As for school and concentration, it's a must do. There is only do, there is no try.

Don't self-sabotage.

 

The divorce was necessary, it definitely is affecting me, but more for the issues I posted regarding my daughter. I wrote a post "legitimate concerns in parenting section then a follow up post "legitimate concerns update"

Posted

I'm in the same boat. I found out about my W's EM with just a few weeks left in the summer term. I squeaked out decent grades on O Chem... but just barely.

 

I've decided to drop my course schedule this semester because I just can't concentrate. Perhaps I'll take some classes online but I've decided my mental health is more important than my GPA right now.

 

Wishing you the best of luck!

Posted

Yeah.

 

She has our son for the entire three day weekend, I have a little extra money so I'm going to paint the hall bathroom. I can find bursts of motivation, for that sort of thing or occasional exercise. But, sustained effort in one direction is hard. I can't imagine taking on pre-med courses in my current state.

 

I think it's tied to the "roller coaster" effect.

Posted
Yeah.

 

 

I think it's tied to the "roller coaster" effect.

 

Is the roller coaster effect self-doubt? Everybody can answer that q....

 

as for your signature line spriggig, it's a heartbreaker.

Posted
Is the roller coaster effect self-doubt? Everybody can answer that q....

 

as for your signature line spriggig, it's a heartbreaker.

To me roller-coaster causes a complete lack of concentration.
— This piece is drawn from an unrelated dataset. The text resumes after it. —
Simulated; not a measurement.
{"material": "Fm-3m YB₁₂(110) on Fd-3m Lu₂Sn₂O₇(110)", "family": "metals on semiconductors and insulators", "design": {"substrate": "Lu2Sn2O7", "film": "YB12", "fit": 1}, "method": "One abrupt interface between two stoichiometric slabs in vacuum, at 0 K, with the film strained to the substrate. Indices are on the axes of each space group's standard setting. Each crystal was relaxed beforehand in r²SCAN+rVV10 in VASP. The learned potential PET-MAD ranked its faces and endings, and with D3 chose the arrangement, and but for magnetic metals and some other magnets set the film's thinning and inner displacements and each slab's far face, which DFT holds as they are. r²SCAN+rVV10 in our DFT code (PAW, 480 eV, dipole correction) relaxed up to 6 Å on each side of the interface, and the same atoms of each slab alone, for up to three pairs of endings. The values are those of the pair with the highest work of separation less the cost of its two cuts, which is the potential's less what the bare slabs gain in DFT. Band edges are those of the unstrained bulk crystals in HSE06, plus any spin–orbit shift from r²SCAN in VASP, lined up by the atoms' potentials in each slab's middle, and followed to the interface along any field there.", "check_against_measurements": {"summary": "The barriers were compared with published measurements on 249 pairs, whatever face was measured and with a pair's two barriers related by its measured gap, and were 0.45 eV off for electrons and 0.53 for holes (root mean square), with the largest misses on wide gaps. Their differences between two substrates under one metal beat predicting none, though for electrons only narrowly without the gaps of over 5 eV, but those between two metals on one substrate didn't: they were 0.44 eV off against 0.38, though 70% of those measured at 0.2 eV or more had the right sign. The works were compared with those of 62 pairs, mostly from liquid drops on ceramics or glass and then raised by 28%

Becuase your emotions are running so high, they drown out every other thought you have. There are moments where you can gain this concentration, but it isn't sustained...and definately long not enough to make it through school.

Posted
To me roller-coaster causes a complete lack of concentration. Becuase your emotions are running so high, they drown out every other thought you have. There are moments where you can gain this concentration, but it isn't sustained...and definately long not enough to make it through school.

 

See what I mean, can't even type correcylt HAHAHA

Posted
To me roller-coaster causes a complete lack of concentration. Becuase your emotions are running so high, they drown out every other thought you have. There are moments where you can gain this concentration, but it isn't sustained...and definately long not enough to make it through school.

 

Or spell "definitely". hehe...English major here, (as I break sentence structure rules) common word to misspell.

 

I agree with that emotional balance is needed. Running in a manic-depressive phase for days, weeks, or even years is not a good thing. Breakups immitate bi-polarism.

Take a deep breath and regroup. The laws of life, success, rationality and logic haven't changed just because we're experiencing breakups.